Page extract Start Marker
Shaking up table style
How groundbreaking can salt and pepper pots be? We're not saying that Ideaco's Salt & Pepper is revolutionary, but it does present a practical way of combining what is usually just a pair of uninteresting containers. Here, both containers can be stacked on top of each other, fitting nicely together for compact storage and making a pleasant table setting to match Ideaco's similarly shaped Sauce Pot and Cutlery Stand. A part of the company's Tableware series, the set is available in three colors (white, brown and yellow) and costs ¥840.
Stationery that doesn't cut corners
Designer Yuji Baba returns to the humble eraser and produces one that you'll soon find yourself appreciating from a number of angles. A followup to Baba's award-winning Kadokeshi eraser — which even occupies a place in the MoMA's permanent collection — the Mirikeshi offers plenty of corners to make erasing more precise. Where the Kadokeshi used multiple adjacent cubes to increase the number of edges, the Mirikeshi sticks to just five. This time, each protruding part is a different size (from a pointy edge to 6 mm in width). Another smartly designed stationery release from Kokuyo, the Mirikeshi is only ¥189.
Page extract End Marker
(Task objective) List every color in which the Salt & Pepper set is available, according to the text on table style and stationery.
Source information Start Marker
DFT results

1. Bi2Sb4Te9 (P1): PBE+D3(BJ) calculated ε(lowest unoccupied) − ε(highest occupied) 0.037 eV
2. wurtzite GaAs (P63mc): DFT (PBE) calculated ε(lowest unoccupied) − ε(highest occupied) 0.147 eV
3. SnGe4Si (Imm2): DFT (PBE) calculated ε(lowest unoccupied) − ε(highest occupied) 0.026 eV
4. In7GaN8 (P3m1), neutral In vacancy (site 5 of 7), 48-atom cell: PBE+D3 calculated ε(lowest unoccupied) − ε(highest occupied) 0.000 eV
5. SnPb3TeSe3 (Cm): DFT (PBEsol) calculated ε(lowest unoccupied) − ε(highest occupied) 0.000 eV
6. YNiO3 (yttrium nickelate) (Pnma), neutral yttrium-site vacancy (V_Y), supercell size: 40 atoms: PBE+U calculated ε(lowest unoccupied) − ε(highest occupied) 0.000 eV
7. laitakarite (Bi4Se3), tellurium on the selenium site (Te_Se) (6-fold site), biaxial ε_∥ = +0.8% on (0001), doping level 1/12: LDA (VWN) calculated ε(lowest unoccupied) − ε(highest occupied) 0.044 eV
8. TaS2 (tantalum disulphide), niobium on the tantalum site (Nb_Ta) in a sheet, +4% in-plane biaxial strain, 1 in 12 substituted: HSE06 hybrid DFT (remark: doubtful: the step to a band edge, which was taken from another method's bands, may not hold here) calculated ε(lowest unoccupied) − ε(highest occupied) 0.000 eV
9. In3AlP2Sb2 (R3m), neutral aluminum-site vacancy (V_Al), supercell size: 32 atoms: DFT (PBE) calculated ε(lowest unoccupied) − ε(highest occupied) 0.000 eV
10. In2Ga2SSe3 (P3m1), germanium on the gallium site (Ge_Ga) (site 2 of 2), 1 in every 8 substituted: HSE06 hybrid DFT calculated ε(lowest unoccupied) − ε(highest occupied) 0.000 eV
11. SnPtS2Se2 (P3m1): DFT-LDA calculated ε(lowest unoccupied) − ε(highest occupied) 0.000 eV
12. NbP (niobium monophosphide) (I41md): SCAN calculated ε(lowest unoccupied) − ε(highest occupied) 0.000 eV
13. wurtzite SiGe, gallium on the silicon site (Ga_Si), x_Ga = 25%: DFT (PBEsol) calculated ε(lowest unoccupied) − ε(highest occupied) 0.000 eV
14. AlInGa2P3As (Pm), neutral arsenic-site vacancy (V_As), supercell size: 32 atoms: HSE06 hybrid DFT calculated ε(lowest unoccupied) − ε(highest occupied) 0.000 eV
15. Ge3Si13 (R3m), carbon on the germanium site (C_Ge) (site 3 of 3), 1 in every 6 substituted: DFT-LDA calculated ε(lowest unoccupied) − ε(highest occupied) 0.038 eV
16. CdHgSTe (P3m1), neutral sulfur-site vacancy (V_S), supercell size: 36 atoms: PBE+D3(BJ) calculated ε(lowest unoccupied) − ε(highest occupied) 0.000 eV
17. InAlPAs (Pm), tin on the arsenic site (Sn_As) (site 2 of 3), 1 in every 6 substituted: DFT (PBEsol) calculated ε(lowest unoccupied) − ε(highest occupied) 0.000 eV
18. Al4P3As (R3m), neutral aluminum-on-phosphorus antisite defect (Al_P) (site 2 of 3), supercell size: 32 atoms: PBEsol+D3(BJ) calculated ε(lowest unoccupied) − ε(highest occupied) 0.000 eV
19. SiC (carborundum) (Amm2), neutral carbon-site vacancy (V_C) (next to 2 C), biaxially strained by +3% in the (001) plane (ordered-cell indices), supercell of 32 atoms: PW91 calculated ε(lowest unoccupied) − ε(highest occupied) 0.000 eV
20. rocksalt cadmium monosulfide (Fm-3m), indium on the cadmium site (In_Cd), 1 in every 16 substituted: PBE+D3(BJ) calculated ε(lowest unoccupied) − ε(highest occupied) 0.000 eV
21. In2Al3As5 (C2), neutral arsenic-site vacancy (V_As) (site 3 of 3), supercell size: 40 atoms: PBE0 calculated ε(lowest unoccupied) − ε(highest occupied) 1.374 eV
22. ε-GaTe (P-6m2), Pb substituting for Ga (site 1 of 2), 1 in 16: DFT-LDA (remark: doubtful: the moment doesn't fit the electron count, so bands are partly filled on this k-mesh) calculated ε(lowest unoccupied) − ε(highest occupied) 0.000 eV
23. CdZn2O3 (P3m1): DFT (PBEsol) calculated ε(lowest unoccupied) − ε(highest occupied) 0.019 eV
24. Y4Bi3Sb (Pm-3m): r2SCAN meta-GGA calculated ε(lowest unoccupied) − ε(highest occupied) 0.000 eV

DFT results

[AM05] RhAg₄ (I4/m, tetragonal): DOS within ~0.4 eV of E_F = 0.630 states/eV per atom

DFT results

When NiPd4Sn3Sr2 (space group #115) is calculated with DFT-r2SCAN, the states at the Fermi level per eV per atom of its element (Sr 4d) is 0.39, the states at the Fermi level per eV per atom of its element (Ni 3d) is 1.16, the states at the Fermi level per eV per atom of its element (Pd 4d) is 0.26, the states at the Fermi level per eV per atom of its element (Sn 5s) is 0.045 and the states at the Fermi level per eV per atom of its element (Sn 5p) is 0.61.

First-principles data

| compound | system | functional | remark | result |
|---|---|---|---|---|
| hydrogenated amorphous silicon carbonitride (SiCN:H) with 39% H (modelled as Si36N22C28H54) | reaction Si-C + HBr → Si-Br + H-C of one molecule with one Si-C bond, at one 1.87 Å bond picked as typical, with the attacked Si bonded to 1 N and 3 C, and the leaving C to 2 H and 2 Si at angles of 105°, 113° and 117° to the bond | rev-vdW-DF2 on r2SCAN+rVV10 geometries | barely checked against measurements; the glass is a bond-switching model; other bonds change too; probably about 0.2 eV too low, to judge by coupled cluster on molecules; the highest of 2 saddles | transition-state energy relative to the gas-phase molecule and pristine glass 1.89 eV; activation barrier ΔE‡ referenced to the molecule's most stable precursor state at the bond 2.33 eV |
| Cl-covered Si(110) | reaction SiH2(g) + Cl* → SiH2Cl* (insertion in a surface bond) at a surface Si atom, slab model with a 1.25 nm² lateral cell | r2SCAN+rVV10 | not checked against measurements; a structure isn't fully relaxed; includes the strain of a crowded layer | saddle-point energy relative to the separated reactants -0.05 eV |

Simulation summary

Ag$_2$La$_2$Ca$_2$SeS$_5$ (space group Cm) by PBEsol → cell volume per atom 23.5 Å³/atom
CdZnSSe (space group Pmc2$_1$) by MS0 → cell volume per atom 24.1 Å³/atom
Ir$_2$TaMg (space group P4/mmm) by r2SCAN → cell volume per atom 15.6 Å³/atom
VTaSi$_2$As$_2$ (space group P4mm) by HSE06 → cell volume per atom 15.0 Å³/atom
SiC (space group P3m1), +3% equibiaxial strain in (11$\bar{2}$0) by r2SCAN+D3(BJ)-ATM → cell volume per atom 10.8 Å³/atom [expt.: unstrained SiC (24-layer polytype, R3m): volume 10.37 Å³/atom (diffraction)]
In$_2$IClBr$_4$ (space group P1) by r2SCAN+D3(BJ) → cell volume per atom 32.4 Å³/atom
Fe$_3$Mn (space group Pm$\bar{3}$m) by PBEsol (remark: doubtful) → cell volume per atom 10.0 Å³/atom
TaNb (space group Fd-3m) by TM → cell volume per atom 17.9 Å³/atom
Ni$_2$CuPt$_3$Nb$_6$ (space group C2/m) by vdW-DF2 → cell volume per atom 16.7 Å³/atom
Al$_2$Zn$_2$Ca (space group P4/nmm) by r2SCAN+SOC → cell volume per atom 19.2 Å³/atom
MgC$_2$ (space group P4$_2$/mnm) by MACE-MPA-0 (machine-learned potential) → cell volume per atom 12.8 Å³/atom
RuY$_2$Ca (space group P4/mmm) by PBEsol → cell volume per atom 27.3 Å³/atom
WSTe (space group R3m), at 3 GPa by r2SCAN+rVV10 → cell volume per atom 20.4 Å³/atom
Al$_2$CoLaMg (space group P4/mmm) by LDA → cell volume per atom 19.1 Å³/atom
YTi$_2$S (space group R3m) by r2SCAN → cell volume per atom 20.4 Å³/atom
TiRu$_2$Ta (space group Fm$\bar{3}$m) by PBEsol → cell volume per atom 14.8 Å³/atom
ZnRu$_6$Si (space group P4/mmm) by LDA → cell volume per atom 12.9 Å³/atom
SnGaAg$_2$Sr (space group C2) by r2SCAN → cell volume per atom 23.5 Å³/atom
ZnAuCsSe$_2$ (space group Cmme) by r2SCAN+D4 → cell volume per atom 28.7 Å³/atom
Ga$_3$AuPd$_2$Mg$_3$ (space group P$\bar{6}$2m) by PBEsol → cell volume per atom 16.6 Å³/atom
Al$_6$CoRu$_5$ (space group P4/mmm) by PBEsol → cell volume per atom 12.9 Å³/atom
ScLiTe$_2$ (space group P3m1) by PBEsol → cell volume per atom 27.5 Å³/atom
K2BiO3F (space group I4mm) by HSE06 → cell volume per atom 16.7 Å³/atom
Mg$_3$Ga$_3$Si$_2$TaO$_{14}$ (space group P321) by r2SCAN → cell volume per atom 11.0 Å³/atom
Al$_2$Zn$_4$Ba$_2$SiGe (space group Amm2) by PBEsol → cell volume per atom 21.0 Å³/atom
BaMg2Ag2 (space group I4/mmm) by LDA → cell volume per atom 24.2 Å³/atom
W7Ir (space group C2/m) by r2SCAN → cell volume per atom 15.7 Å³/atom
Al$_4$HgAs$_4$Se (space group R3m) by r2SCAN → cell volume per atom 23.9 Å³/atom
NbZr2SiC4 (space group P3m1) by HSE06 → cell volume per atom 14.2 Å³/atom
Ge3Si5 (space group P-4m2), +2.4% biaxial strain in the (110) plane by PET-OMat-S (machine-learned potential) → cell volume per atom 22.2 Å³/atom
Al$_3$Rh$_2$Nb (space group P4/mmm), -1% equibiaxial strain in (001) by OFR2 → cell volume per atom 14.1 Å³/atom
HfRbCsBr$_6$ (space group I$\bar{4}$) by r2SCAN (remark: doubtful) → cell volume per atom 35.6 Å³/atom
Source information End Marker
(Your solution) White, brown and yellow.